A compendium-style history of the 1960s that searches for obscure facts and convergences from that tumultuous decade.
Chicago-based writer Wright continues his What They Didn’t Teach You series (. . . About the Wild West, 2000, etc.) by looking for commonalities among the diverse figures and movements of the ’60s. He begins shrewdly by assessing the “sleepy” America of the ’50s, finding that, in fact, major sources of future foment originated there (e.g., the civil-rights movement, trouble in Indochina and Cuba, and rock’n’roll). John Kennedy’s slim 1960 victory over Nixon seems a precursor to the decade’s prominent liberalism: JFK appointed a black astronaut and sometimes met with reporters in his boxer shorts. While Wright does not delve deeply into popular conspiracy theories regarding the killings of Kennedy and Martin Luther King Jr., he acknowledges that these tragedies, and the violence brought to bear on civil-rights workers like Medgar Evers and against antiwar protesters, hardened the positions of everyone concerned, as evinced by police violence against Yippie provocateurs at the 1968 Democratic Convention, and by radical-left bombing campaigns.
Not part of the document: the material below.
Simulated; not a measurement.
{"formula": "CuGaSnSe4", "space_group": "I-4", "property": "phonon spectrum", "method": {"name": "harmonic phonons by finite displacements in r²SCAN+rVV10", "program": "The DFT code for the forces and phonopy 4.13 for the interpolation, with our own scripts for the force constants and sums", "known_error": "In our tests of r²SCAN on insulators without moments, the highest optical frequency at Γ, without any longitudinal shift, was typically 1.3% from the measured one (91 crystals) and the entropy at 298 K 1.2% (62), with nine in ten within about 6 and 4%, but one soft polar mode was 30% too low."}, "notes": ["The force constants are from frozen waves at 4 distinct wavevectors, on a superlattice that is at least 11 Å across.", "The LO–TO splitting is from Born charges and ε∞ found by perturbation theory with r²SCAN.", "The optical frequencies at Γ are without the shift of the longitudinal modes.", "The sums over the modes are given whether or not the crystal survives to each temperature, and leave out anharmonicity and thermal expansion.", "An instability between the calculated wavevectors could be missed, as could a weak one to a uniform strain.", "The Debye temperature is that of a Debye spectrum with the same mean frequency, and can lie far from the usual one, which rests on the sound waves.", "The dispersion's lines are in the reciprocal axes of the conventional cell, and run from Γ up to the wave that doubles the primitive cell. A point with * is interpolated, which is least sure for the lowest branches, and can make a real mode imaginary. At ζ = 0 the longitudinal modes have their shift for that direction.", "Wavevectors q are in the reciprocal axes of the conventional cell.", "The values leave out spin–orbit coupling.", "The remaining notes are on the crystal's structure and ground state.", "r²SCAN+rVV10 puts Cu's and Ag's filled d levels too high, so such a compound's gap is typically 0.6 to 1.1 eV too narrow, and can close."], "structure": {"cell": {"a": 5.562, "c": 11.108}, "sites": [["Cu", "2a", 0, 0, 0], ["Ga", "2b", 0, 0, 0.5], ["Sn", "2c", 0, 0.5, 0.25], ["Se", "8g", 0.2249, 0.2737, 0.8746]], "relaxed_in": "r²SCAN+rVV10", "starting_structure": "a calculated one from the Materials Project"}, "values": {"has_imaginary_modes": false, "highest_frequency_cm-1": 259, "optical_frequencies_at_gamma_cm-1": [69, 69, 85, 92, 92, 119, 139, 166, 166, 180, 180, 197, 220, 228, 228, 239, 239, 246], "highest_longitudinal_frequency_at_gamma_cm-1": 259, "frequencies_at_zone_boundary_cm-1": {"q = (1/2, 1/2, 0)": [41, 51, 54, 57, 59, 68, 87, 93, 116, 155, 165, 167, 168, 190, 195, 224, 228, 237, 238, 246, 249], "q = (1/2, 0, 1/2)": [45, 57, 67, 72, 74, 78, 90, 96, 105, 140, 156, 168, 174, 184, 191, 220, 232, 237, 237, 249, 254], "q = (0, 0, 1)": [54, 54, 58, 58, 72, 80, 80, 90, 90, 134, 166, 166, 178, 188, 195, 226, 226, 233, 250, 250, 253]}, "dispersion_cm-1": {"(ζ, 0, 0)": {"ζ = 0": [0, 0, 0, 69, 69, 85, 92, 92, 119, 139, 166, 169, 180, 180, 197, 220, 228, 235, 239, 246, 253], "ζ = 1/4*": [33, 37, 44, 69, 73, 78, 91, 94, 114, 138, 164, 168, 178, 181, 195, 219, 230, 236, 239, 246, 253], "ζ = 1/2*": [53, 56, 58, 68, 78, 80, 90, 94, 105, 139, 156, 169, 174, 184, 191, 220, 232, 237, 238, 248, 253], "ζ = 3/4*": [57, 58, 60, 62, 74, 81, 84, 90, 98, 137, 162, 168, 175, 186, 192, 225, 229, 234, 245, 250, 253], "ζ = 1": [54, 54, 58, 58, 72, 80, 80, 90, 90, 134, 166, 166, 178, 188, 195, 226, 226, 233, 250, 250, 253]}, "(ζ, ζ, 0)": {"ζ = 0": [0, 0, 0, 69, 69, 85, 92, 92, 119, 139, 166, 169, 180, 180, 197, 220, 228, 235, 239, 246, 253], "ζ = 1/8*": [19, 26, 37, 69, 71, 80, 90, 94, 116, 139, 165, 168, 179, 181, 196, 219, 229, 235, 241, 244, 254], "ζ = 1/4*": [35, 49, 59, 63, 70, 76, 89, 92, 111, 142, 163, 167, 178, 184, 194, 220, 230, 236, 241, 243, 252], "ζ = 3/8*": [42, 54, 58, 62, 64, 68, 85, 94, 113, 150, 164, 166, 173, 188, 194, 222, 229, 237, 240, 245, 250], "ζ = 1/2": [41, 51, 54, 57, 59, 68, 87, 93, 116, 155, 165, 167, 168, 190, 195, 224, 228, 237, 238, 246, 249]}, "(0, 0, ζ)": {"ζ = 0": [0, 0, 0, 69, 69, 87, 92, 92, 122, 139, 166, 166, 180, 182, 197, 228, 228, 229, 239, 239, 259], "ζ = 1/4*": [16, 16, 27, 68, 68, 85, 90, 90, 118, 140, 166, 166, 180, 182, 196, 228, 228, 230, 241, 241, 258], "ζ = 1/2*": [31, 31, 51, 66, 66, 82, 87, 87, 110, 140, 166, 166, 179, 184, 195, 227, 227, 232, 245, 245, 256], "ζ = 3/4*": [45, 45, 63, 63, 69, 80, 83, 83, 100, 136, 166, 166, 178, 187, 195, 226, 226, 233, 249, 249, 254], "ζ = 1": [54, 54, 58, 58, 72, 80, 80, 90, 90, 134, 166, 166, 178, 188, 195, 226, 226, 233, 250, 250, 253]}}, "density_of_states": {"bin_width_cm-1": 20, "percent_of_modes": [0, 2, 10, 16, 10, 5, 2, 5, 13, 10, 1, 15, 13]}, "mean_frequency_cm-1": 148, "mean_frequency_by_element_cm-1": {"Cu": 119, "Ga": 175, "Sn": 140, "Se": 150}, "debye_temperature_of_the_mean_frequency_K": 284, "widest_gap_cm-1": 22, "branch_groups": [{"branches": 9, "range_cm-1": [0, 122], "kinetic_energy_percent": {"Se": 52, "Sn": 18, "Cu": 17, "Ga": 13}}, {"branches": 6, "range_cm-1": [134, 197], "kinetic_energy_percent": {"Se": 71, "Cu": 25}}, {"branches": 6, "range_cm-1": [219, 259], "kinetic_energy_percent": {"Se": 51, "Ga": 28, "Sn": 21}}], "zero_point_energy_meV_per_atom": 27.5, "vibrational_free_energy_meV_per_atom": {"50 K": 27, "100 K": 21, "200 K": -2, "298 K": -36, "600 K": -183, "1000 K": -438}, "vibrational_entropy_J_per_K_mol_atoms": {"50 K": 5.5, "100 K": 14.6, "200 K": 28.5, "298 K": 37.7, "600 K": 54.7, "1000 K": 67.3}, "isochoric_heat_capacity_J_per_K_mol_atoms": {"50 K": 9.2, "100 K": 17.0, "200 K": 22.3, "298 K": 23.7, "600 K": 24.6, "1000 K": 24.8}, "isochoric_specific_heat_at_298_K_J_per_g_K": 0.292, "mean_on_site_force_constant_N_per_m": {"Cu": 64, "Ga": 153, "Sn": 184, "Se": 126}}, "ground_state": {"method": "r²SCAN+rVV10", "program": "dft", "energy_above_hull_meV_per_atom": 12, "magnetic_order": "none"}, "notes_on_the_results": {"notes": ["The zone's boundary is listed only where a wave doubles the cell. The softest mode there has 48% of its kinetic energy on Se, 30% on Sn, 12% on Cu and 10% on Ga."]}, "run_times": {"this_property": ["r²SCAN+rVV10 single point (7 atoms, 288 k-points): 18 s on 4 vCPUs (AMD EPYC).", "r²SCAN+rVV10 single point, 50 runs: from 14 s (7 atoms, 288 k-points) to 40 s (14 atoms, 144 k-points) on 16 vCPUs, summing to 21 min.", "r²SCAN DFPT permittivity and Born charges with their ground state (7 atoms, 245 k-points, 980-point k-mesh for the density and further k-points of its own for the field's response): 62 s on 16 vCPUs (AMD EPYC).", "phonopy, phonon spectrum and thermal properties from given force constants (7 atoms): 2 s on 4 vCPUs (AMD EPYC).", "phonopy, phonon density of states from given force constants (7 atoms): 1 s on 4 vCPUs (AMD EPYC).", "phonopy, phonon dispersion from given force constants (7 atoms): 1 s on 4 vCPUs (AMD EPYC).", "Together these used 6.0 vCPU-hours."]}}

Although the author bemusedly depicts the wacky excesses of “Baby Boomer” youth, he ignores how their self-indulgence ushered in a 30-year “backlash” of American conservatism. Like many commentators, Wright is left wondering about the big picture: “The sixties were Highway 80, between Selma and Montgomery. Sit-ins at Berkeley and Columbia. Fighting in Da Nang . . . the burning cities of Newark and Detroit.” He’s a colorful writer and adept researcher, but this volume lacks the spark of his earlier, more historically rooted works. And many of the stories herein, such as that of the revered Haight-Ashbury scene, have had their drama diluted over and over by now.
Solely for neophytes of the “long, strange trip.”